From the email on software RAID and Xen, extract every sentence in the lines marked with ">", in order, leaving out the ">" marks and joining wrapped lines.

## [GIVEN TEXT]
↓↓↓

On Sat, Feb 17, 2007 at 05:06:46PM -0700, Archive wrote:
> I put your text below mine.  Yes, it does sound neat.  Did you do a 
> special compile for the RAID so it was built into the kernel or do you 
> have a hardware raid controller, or what?

I use the in-kernel software RAID and mdadm, bog standard linux RAID.

> 
> Perhaps I am wrong but I think Dom0 should contain (but not with the 
> purpose of executing) all applications that the DomU virtualizations 
> execute. This is one reason why software RAID implementations should be 
> avoided with respect to Dom0 -- the primary Xen system. 

I'm not sure I follow this. Why not use software RAID in Dom0? the
partitions in a DomU get mounted into the DomU just as they would in a
Dom) or a regular operations (so far as I know). There is no toruble
running software RAID for a regular system, I don't see why its a
problem with xen.

↑↑↑

## [PROVIDED RECORDS]

↓↓↓

# A fitted model's guesses for materials that may not exist (not first-principles results)

Compound & Symmetry & Functional & κL (avg., isotopically pure, 300 K, r2SCAN-BTE) [W/mK] \\
\hline
ZnCaTeSe & R3m, #160 & ML-DFT-r2SCAN & 3.08 \\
formula; space group; case; theory; remark; result
Ca2NiRuSi2; P-4m2; -; ML-DFT-r2SCAN; -; estimated bandgap energy 0.00 eV
a-Ti0.69Al0.31O1.845; -; -; ML-r2SCAN+rVV10; a learned potential made the glass; mass density ρ_m 3.73 g/cm^3
Ti4Os3; I4/mmm, #139; -; ML-DFT-r2SCAN; -; shear modulus G 125 GPa
Ti3Fe5Si2Ge8; Cmce, #64; -; ML-r2SCAN, quasi-harmonic to first order; -; direction-averaged linear expansion coefficient α_L(300 K) computed with the r2SCAN functional 11.6 10⁻⁶/K
IrNiPd5AlBi2; I4mm, #107; -; ML-DFT-r2SCAN; -; E_f -0.26 eV atom⁻¹
LaAlGe2O7; P21/c, #14; (010)-oriented surface; ML-r2SCAN+rVV10; -; IP 7.10 eV
a-Al0.68Pb0.17Sr0.15O1.34; -; -; ML-r2SCAN with HSE06's shift; "a learned potential made the glass; this method failed a lab check"; estimated Tauc gap 4.04 eV
Ba3Ca2Ga16Cu; R-3m; -; ML-DFT-PBEsol; -; estimated bandgap energy 0.00 eV
Cs3CuClF8; Aea2, #41; -; ML-DFT-r2SCAN; -; hole effective mass m_p* 24.1 m_0
Ba9Al3Zn2Cl9F22; P21/m, #11; -; ML-DFT-r2SCAN; -; shear modulus G 22.5 GPa
Y2CdSe4; Fd-3m, #227; -; ML-r2SCANh; -; E_f -1.84 eV atom⁻¹
LiTcSn4; Amm2, #38; (010)-oriented surface; ML-DFT-r2SCAN; -; vacuum work function 3.94 eV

Approximate values from a learned model for known or invented materials.

At the ML-r²SCAN+U and HSE06 level, Ge1 O4 Ti1 (Pmn21) shows a high-frequency relative permittivity of 5.0.

At the ML-r²SCAN level, Ac3Bi5O8Br4Cl4 (P-31c) shows an ε_elec from r2SCAN of 4.6.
{"formula": "UMnZnCu", "sg": "P1", "case": "(201) surface", "xc": "ML-r2SCAN", "adsorption energy of CH3 by r2SCAN [eV]": 0.13}
{"formula": "monoclinic PdSiAs", "sg": "P21/c, monoclinic", "case": "(100)-oriented surface", "xc": "ML-RPBE", "adsorption energy of N by RPBE [eV]": 0.80}
{"formula": "orthorhombic Fe2Pd6Sb", "sg": "Fmmm, orthorhombic", "case": "(001)-oriented surface", "xc": "ML-RPBE", "adsorption energy of N by RPBE [eV]": 1.05}
{"formula": "cubic Ti6InSb", "sg": "Pm-3, cubic", "case": "(100)-oriented surface", "xc": "ML-r2SCAN", "adsorption energy of F by r2SCAN [eV]": -2.93}
{"formula": "monoclinic La4Al14PtAu8", "sg": "C2, monoclinic", "case": "(001)-oriented surface", "xc": "ML-BEEF-vdW, on RPBE's structures", "adsorption energy of H by BEEF-vdW [eV]": -0.33}
{"formula": "monoclinic HfTi5N5", "sg": "C2/m, monoclinic", "case": "(010)-oriented surface", "xc": "an ML model of the study of adsorption in HSE06 (starting from r2SCAN's structures)", "adsorption energy of CO by HSE06 [eV]": -2.99}
{"formula": "rhombohedral AlTiN2", "sg": "R-3m, rhombohedral", "case": "(10-14)-oriented surface", "xc": "ML-r2SCAN", "adsorption energy of O by r2SCAN [eV]": -0.80}
{"formula": "cubic ThMn3", "sg": "Fm-3m, cubic", "case": "(110)-oriented surface", "xc": "an ML model of the study of adsorption in HSE06 (starting from r2SCAN's structures)", "adsorption energy of O by HSE06 [eV]": -2.42}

↑↑↑

## [WRITTEN ANSWER]
- I put your text below mine.
- Yes, it does sound neat.
- Did you do a special compile for the RAID so it was built into the kernel or do you have a hardware raid controller, or what?
- Perhaps I am wrong but I think Dom0 should contain (but not with the purpose of executing) all applications that the DomU virtualizations execute.
- This is one reason why software RAID implementations should be avoided with respect to Dom0 -- the primary Xen system.